Answer
$y=-1\pm\sqrt{\dfrac{7}{3}}$
Work Step by Step
$3y^{2}+6y-4=0$
Take the $4$ to the right side of the equation:
$3y^{2}+6y=4$
Take out common factor $3$ from the left side of the equation:
$3(y^{2}+2y)=4$
Add $\Big(\dfrac{b}{2}\Big)^{2}$ to the expression inside the parentheses and $3\Big(\dfrac{b}{2}\Big)^{2}$ to the right side of the equation.

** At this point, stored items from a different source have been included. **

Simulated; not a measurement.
{"formula": "CuAlSeS", "space_group": "I2_12_12_1", "property": "point defect", "of": {"defect": "N on Se's site"}, "method": {"name": "HSE06 supercell at one k-point, with the atoms held where r²SCAN left them after a search in PBEsol, and corrected for its size", "program": "VASP 6.6.1, with our DFT code for the band gap and the permittivities, and pydefect 0.10.1 for the correction", "known_error": "Only two deep acceptors' levels were checked, which were 0.06 and 0.13 eV deeper than measured; it binds localised holes less deeply than our study in r²SCAN, by up to 2 eV in the widest gaps."}, "notes": ["Charges from +1 to −1 were calculated, in a supercell of 48 atoms whose images lie 10.2 Å apart. There, at one mean-value k-point, away from Γ, VASP relaxed eight defect structures with PBEsol, and then, with r²SCAN, the best at each charge that the defect held. A relaxation stops, often at its first step in the second functional, once it is predicted to gain under 4 meV more in the first or 8 meV in the second, and that gain is counted. One that runs out of steps may have up to 50 meV left. The size correction (after Kumagai and Oba) uses a static permittivity of 8.3 to 8.6 by axis.", "Only the nearest neighbours are listed, so longer bonds may be left out.", "The remaining notes are on the crystal's structure and ground state.", "r²SCAN puts Cu's and Ag's filled d levels too high, so such a compound's gap is typically 0.6 to 1.1 eV too narrow, and can close."], "caution": "Some of these results are doubtful; see the notes after them.", "values": {"host_band_gap_eV": 2.62, "stable_charges": [0, -1], "further_charges_may_be_stable": true, "transition_levels": [{"charges": "0/-1", "above_valence_band_eV": 0.4, "below_conduction_band_eV": 2.23}]}, "structure": {"cell": {"a": 5.447, "b": 5.436, "c": 10.765}, "sites": [["Cu", "4c", 0, 0.25, 0.1395], ["Al", "4c", 0, 0.25, 0.6297], ["Se", "4b", 0.25, 0.4978, 0], ["S", "4a", 0.2614, 0, 0.25]], "relaxed_in": "r²SCAN", "starting_structure": "a calculated one from the Materials Project"}, "ground_state": {"method": "r²SCAN", "program": "our DFT code", "energy_above_hull_meV_per_atom": 9, "magnetic_order": "none"}, "notes_on_the_results": {"notes": ["VASP then ran HSE06 on two of the defect's structures and on the perfect cell, with the atoms held. Those are the states that were stable in r²SCAN or might become so, and the hybrid hasn't tested any other charge. The valence-band top is the perfect cell's highest level, moved by r²SCAN's step from its k-point to the true top, and the gap of 2.6 eV is HSE06's by our DFT code.", "As the Fermi level rises through the gap, the defect's charge goes from 0 to −1. (0/−1) lies 0.40 eV above the valence-band top and 2.23 eV below the conduction-band bottom. No positive state was found to be stable in the gap (but no starting structure put a second hole into the first one's distortion).", "Counting from the valence-band top, the study from r²SCAN's energies, in the same gap, has (0/−1) at 0.59 eV. That study's energy at a charge of 0 isn't plain r²SCAN's, whose self-interaction tends to spread a carrier. The trapped hole's energy is taken from its orbital, as calculated in the same structure without that carrier.", "At a charge of −1, it has 2 Al at 1.82 Å and 2 Cu at 2.01 Å, where Se had 2 Al at 2.38 Å and 2 Cu at 2.43 Å, and lies 0.3 Å off the site. At a charge of 0, with one unpaired electron and 75% of the atoms' spin on two Cu and one N, it has 2 Al at 1.86 Å and 2 Cu at 1.98 Å, where Se had 2 Al at 2.38 Å and 2 Cu at 2.43 Å, and lies 0.3 Å off the site.", "With self-interaction taken out, the study in r²SCAN traps a hole 0.59 eV from the valence-band top, at a charge of 0. Methods can differ by half an eV or more on such a carrier, even on one structure.", "HSE06 often makes so wide a gap too narrow, by a few tenths of an eV or, in the widest, by over 2 eV, so levels may lie further from one edge or both than is given, and one just inside the true gap may be missed."]}, "run_times": {"this_property": ["Our DFT code, r²SCAN single point (8 atoms, 72 k-points): 6 s on 4 vCPUs (AMD EPYC 9R45).", "Our DFT code, HSE06 single point with band energies (8 atoms, 75 k-points, bands at 3 k-points): 55 s on 16 vCPUs (AMD EPYC).", "Our DFT code, r²SCAN single point with band energies (8 atoms, 128 k-points, bands at 4 k-points): 11 s on 4 vCPUs (AMD EPYC).", "Our DFT code, r²SCAN DFPT Γ-point phonons, permittivity and Born charges with their ground state (8 atoms, 96 k-points, further k-points of its own for the field's response): 32 s on 16 vCPUs (AMD EPYC).", "pydefect, finite-size charge corrections, 12 runs: 2 to 3 s each on 4 vCPUs, summing to 25 s.", "Its runs, timed or not, include those on the perfect crystal, and the semilocal search for the defect's structures."]}}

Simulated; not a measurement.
{"formula": "CaCoGa3", "space_group": "Pnma", "property": "orbital make-up of the electronic states", "method": {"name": "r²SCAN, with Löwdin's projections of the states", "program": "our DFT code", "known_error": "In our tests on 61 crystals, our DFT code and VASP agreed within 0.05 eV on a centre and 1 point on a share nine times in ten, but another choice of orbitals often changes a share by 10 to 60% of itself, and typically moves a centre by 0.1 eV, or by 0.3 for an early metal's d and 0.7 for a metal's p."}, "notes": ["Our DFT code projects the states on free atoms' orbitals, made orthogonal by Löwdin's method, and our own script averages over energy, so counts and shares are approximate.", "A shell's centre is the mean energy of the middle 80% of its filled states, over all its element's atoms, and its marks are the means around their 10% and 90% points. Its count includes its share of the bonds, so a formally empty shell has one too.", "Energies are from the Fermi level, and states are counted down to −12 eV, or −17 for Ga 4s and Ga 4p. A shell may have gaps between its marks, so its centre is a mean and needn't be a level. Weight in a distant band can pull a mark far out, and the centre too.", "Densities of states are of both spins, and are converged to about 5%, except beside narrow peaks and in dips. Those at the Fermi level are averaged over about 0.1 eV, so beside a steep edge they take in its tail.", "The rest of the states lies in shells that aren't named, such as most elements' outer s, or in no orbital, as between the atoms. Most metals' empty p shells aren't projected on, so their neighbours' counts and shares take in part of that weight.", "The empty d shell of Ca is projected on for the shares, and not for the counts.", "The d shell of Ca is wide enough to take in part of the neighbours' states, so its weight at the Fermi level can be too high.", "The remaining notes are on the crystal's structure and ground state.", "r²SCAN puts the magnetic metals Cr, Fe and Co too low in energy beside many of their compounds, so one that has been made can seem unstable, most of all where that element is among its competing phases.", "r²SCAN can give a metal moments that are too large, or that the real one lacks, and can choose the wrong order."], "values": {"filled_shells": {"Co 3d": {"electrons_per_atom": 8.0, "centre_eV": -1.71, "lower_mark_eV": -3.2, "upper_mark_eV": -0.5}, "Ga 4s": {"electrons_per_atom": 1.2, "centre_eV": -6.24, "lower_mark_eV": -9.5, "upper_mark_eV": -2.3}, "Ga 4p": {"electrons_per_atom": 2.3, "centre_eV": -3.14, "lower_mark_eV": -7.8, "upper_mark_eV": -0.6}}, "states_at_the_fermi_level_per_eV_per_atom": 0.53, "mean_states_per_eV_per_atom_in_ranges_from_the_fermi_level": {"−1.5 to 0 eV": 0.77, "−0.3 to 0 eV": 0.58, "0 to 0.3 eV": 0.47, "0 to 1.5 eV": 0.38}, "shares_at_the_fermi_level_percent": {"Co 3d": 39, "Ga 4p": 37, "Ca 3d": 14, "Ga 4s": 5, "the rest": 5}, "states_at_the_fermi_level_per_eV_per_atom_of_its_element": {"Ca 3d": 0.37, "Co 3d": 1.03, "Ga 4s": 0.04, "Ga 4p": 0.32}}, "structure": {"cell": {"a": 8.199, "b": 4.059, "c": 10.573}, "sites": [["Ca", "4c", 0.19, 0.25, 0.0082], ["Co", "4c", 0.1067, 0.25, 0.3524], ["Ga", "4c", 0.0545, 0.25, 0.5801], ["Ga", "4c", 0.3584, 0.25, 0.7231], ["Ga", "4c", 0.3794, 0.25, 0.2814]], "relaxed_in": "r²SCAN", "starting_structure": "a calculated one from the Alexandria database"}, "ground_state": {"method": "r²SCAN", "program": "our DFT code", "energy_above_hull_meV_per_atom": 75, "magnetic_order": "antiferromagnetic"}, "notes_on_the_results": {"notes": ["Within 1.5 eV of the Fermi level the density of states, per eV and atom and averaged over about 0.1 eV, is highest (1.00) at the lower end of that range. Within 1.5 eV of the Fermi level it is lowest (0.24) at +1.45 eV."]}, "run_times": {"this_property": ["Our DFT code, r²SCAN single point with density of states, 2 runs (40 atoms, 100 k-points, 448-point k-mesh for the density of states, spin-polarised): 13 min each on 16 vCPUs (AMD EPYC).", "Of these, the runs added for the analysis of the shells (methods run: r²SCAN) used 3.6 vCPU-hours.", "Of these, the runs added for the analysis of the Fermi level (methods run: r²SCAN) used 3.5 vCPU-hours.", "A calculation may also rest on runs that weren't added for it."]}}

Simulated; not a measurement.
{"formula": "ZnNi2IrO6", "space_group": "R3", "property": "piezoelectric response", "method": {"name": "r²SCAN+U (U = 2.4 eV on Ni), from the Berry phases and stresses of strained cells, the Born charges and the vibrations at Γ, at 0 K, with those charges from Berry phases, and with the electronic permittivity in HSE06, in its magnetic order", "program": "dft", "known_error": "In our tests of r²SCAN on three crystals like wurtzite, d₃₃ was 2 to 20% from the measured one, and a soft crystal's coefficients, or those whose electrons' and atoms' parts largely cancel, can be much further off; none of those tests was on a magnet."}, "notes": ["Perturbation theory here doesn't take r²SCAN with spin, so the electronic permittivity, on which k² and g rest in part, is HSE06's. In our tests HSE06's electronic permittivity was 5% below the measured one in MnO, and 7 to 25% below PBEsol+U's in four oxides.", "The coefficients are the independent ones of one domain, in Voigt's notation, with x along a and y in the plane of a and b. e is for a held strain, and d for a free crystal. Both change sign in the inverted crystal.", "The values leave out spin–orbit coupling.", "The remaining notes are on the crystal's structure and ground state.", "The magnetic orders were compared without spin–orbit coupling, which is strong on Ir, and can change which is lowest.", "r²SCAN+U can choose the wrong magnetic order, or give one to a crystal that really has none."], "caution": "Some of these results are doubtful; see the notes after them.", "values": {"largest_longitudinal_e_C_per_m2": 1.72, "largest_longitudinal_d_pC_per_N": 18.2, "largest_shear_d_pC_per_N": 34.6, "size_of_hydrostatic_d_pC_per_N": 3.2, "largest_longitudinal_g_mV_m_per_N": 78.6, "largest_thickness_coupling_k2_percent": 6.2, "largest_shear_thickness_coupling_k2_percent": 20.2, "largest_clamped_film_e31f_C_per_m2": 2.21, "largest_harvesting_figure_GPa": 23.6, "e_C_per_m2": {"e11": -0.44, "e14": -0.08, "e15": -0.94, "e22": -0.96, "e31": -0.75, "e33": -0.27}, "d_pC_per_N": {"d11": -5.1, "d14": -2.7, "d15": -25.3, "d22": -10.6, "d31": -2.0, "d33": 0.8}, "elastic_constants_GPa": {"C11": 278, "C12": 140, "C13": 115, "C33": 246, "C44": 57.7, "C14": 18.5, "C15": -12.4}}, "structure": {"cell": {"a": 5.088, "c": 13.686}, "sites": [["Zn", "3a", 0, 0, 0], ["Ni", "3a", 0, 0, 0.211], ["Ni", "3a", 0, 0, 0.7186], ["Ir", "3a", 0, 0, 0.5181], ["O", "9b", 0.0068, 0.3568, 0.7834], ["O", "9b", 0.0413, 0.6736, 0.2787]], "relaxed_in": "r²SCAN+U (U = 2.4 eV on Ni)", "starting_structure": "a calculated one from the Alexandria database"}, "ground_state": {"method": "r²SCAN+U", "program": "dft", "energy_above_hull_meV_per_atom": 50, "magnetic_order": "ferrimagnetic"}, "notes_on_the_results": {"notes": ["The longitudinal e is largest in size along (x, y, z) = (−0.13, 0.89, 0.44), at −1.72 C/m². Of that, −0.45 comes from the electrons with the atoms held, and −1.27 from the atoms' shifts.", "A plate's most nearly longitudinal thickness vibration has a coupling k² of up to 6.2%, with the plate's normal along (x, y, z) = (−0.14, 0.86, 0.49). Along it, the static permittivity with the cell held is 21.7, and the stiffness against stretching is 230 GPa. A shear thickness vibration's k² is up to 20.2%, with the normal along (x, y, z) = (0.35, 0.94, 0.00). Its motion is along (x, y, z) = (−0.54, 0.19, 0.82), with an e of 1.38 C/m² in size and a stiffness at zero field of 40.7 GPa. The static permittivity along that normal is 20.8.", "In a film that its substrate holds in the plane, the transverse coefficient e₃₁,f, which is the charge on its faces for a stretch in the plane, is up to 2.21 C/m² in size, with the film's normal along (x, y, z) = (−0.16, 0.99, 0.04). With that normal, e₃₁,f is +2.21 C/m² for a stretch along (x, y, z) = (0.99, 0.16, 0.06), against +0.72 for one across that. Of the +2.21, +0.80 comes from the electrons with the atoms held, and +1.41 from the atoms' shifts, to which the vibration at 182 cm⁻¹ (73% Zn and 13% Ir, by kinetic energy) gives +0.95. The harvesting figure e₃₁,f²/ε is up to 23.6 GPa, with the normal along (x, y, z) = (−0.16, 0.99, 0.05), where the film's relative permittivity is 23.3.", "In size, the largest longitudinal d is 18.2 pC/N, along (x, y, z) = (−0.13, 0.90, 0.41). The largest voltage coefficient g of a plate with electrodes on its faces, which is d over the free crystal's permittivity, both along its normal, is 78.6 mV m/N, along (x, y, z) = (−0.13, 0.90, 0.42). The largest shear coefficient of any cut is 34.6 pC/N in size, with the field along (x, y, z) = (0.37, 0.93, 0.00), and the shear in a plane that contains the field. The hydrostatic coefficient, which is the polarisation that an equal pressure on all sides gives, is 3.2 pC/N in size. For a field along the polar axis, in whichever sense gives the larger result, the least of the three principal strain coefficients is −0.8 pC/N. That is no further from zero than its error of 0.8 pC/N, so its sign isn't settled.", "For comparison, the crystal was relaxed again and calculated wholly in PBEsol, with a U of 2.5 eV on Ir and 6.2 eV on Ni. Its volume there is the same. Its gap on the k-mesh is then 0.28 eV. That gives a largest longitudinal e of 1.63 C/m² and d of 18.0 pC/N. That relaxation, and any run in PBEsol with phonons or Berry phases, count in this record's times, but not in its values.", "The remaining notes are on the crystal's structure and ground state.", "The crystal has moments on Ir, which has no U, and in our tests on such compounds so narrow a gap in r²SCAN+U was typically a seventh of HSE06's."]}, "run_times": {"this_property": ["r²SCAN+U finite-difference Γ-point phonons with their ground state (10 atoms, 432 k-points, spin-polarised): 3.8 min on 16 vCPUs (AMD EPYC).", "r²SCAN+U single point with Berry-phase polarisation, 26 runs (10 atoms, spin-polarised): from 7 s (8×8×8 k-mesh) to 38 s (9×9×9 k-mesh) on 16 vCPUs (AMD EPYC), summing to 8.8 min.", "HSE06 single point (10 atoms, 98 k-points, spin-polarised): 60 s on 16 vCPUs (AMD EPYC).", "HSE06 DFPT permittivity and Born charges with their ground state (10 atoms, 98 k-points, further k-points of its own for the field's response, spin-polarised): 2.8 min on 32 vCPUs (AMD EPYC).", "PBEsol+U single point, 14 runs (10 atoms, spin-polarised): from 8 s (4×4×4 k-mesh, light settings) to 40 s (8×8×8 k-mesh) on 4 vCPUs (Intel Xeon), summing to 4.6 min.", "PBEsol+U search for the lowest filling of the orbitals, 2 runs (10 atoms, 3×3×3 k-mesh, spin-polarised, light settings): 9 to 20 s each on 4 vCPUs (Intel Xeon).", "PBEsol+U relaxation (10 atoms, 6×6×6 k-mesh, spin-polarised, 6 steps): 25 s on 16 vCPUs (Intel Xeon).", "PBEsol+U single point with band energies (10 atoms, 432 k-points, bands at 249 k-points, spin-polarised): 27 s on 16 vCPUs (Intel Xeon).", "PBEsol+U single point with band energies, 2 runs (10 atoms, 432 k-points, spin-polarised): 39 s (bands at 15 k-points) and 54 s (bands at 66 k-points) on 4 vCPUs (Intel Xeon).", "PBEsol+U DFPT Γ-point phonons, permittivity and Born charges with their ground state (10 atoms, 432 k-points, further k-points of its own for the field's response, spin-polarised): 78 s on 16 vCPUs (AMD EPYC).", "PBEsol+U single point with Berry-phase polarisation (10 atoms, 9×9×9 k-mesh, spin-polarised): 22 s on 4 vCPUs (AMD EPYC).", "PBEsol+U single point with Berry-phase polarisation, 4 runs (10 atoms, 9×9×9 k-mesh, spin-polarised): 18 to 20 s each on 16 vCPUs (AMD EPYC), summing to 76 s.", "Together these used 6.5 vCPU-hours."]}}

For this particular case, $b=2$
$3\Big[y^{2}+2y+\Big(\dfrac{2}{2}\Big)^{2}\Big]=4+3\Big(\dfrac{2}{2}\Big)^{2}$
$3(y^{2}+2y+1)=4+3$
$3(y^{2}+2y+1)=7$
Factor the expression inside the parentheses, which is a perfect square trinomial:
$3(y+1)^{2}=7$
Take the $3$ to divide the right side of the equation:
$(y+1)^{2}=\dfrac{7}{3}$
Take the square root of both sides of the equation:
$\sqrt{(y+1)^{2}}=\pm\sqrt{\dfrac{7}{3}}$
$y+1=\pm\sqrt{\dfrac{7}{3}}$
Solve for $y$:
$y=-1\pm\sqrt{\dfrac{7}{3}}$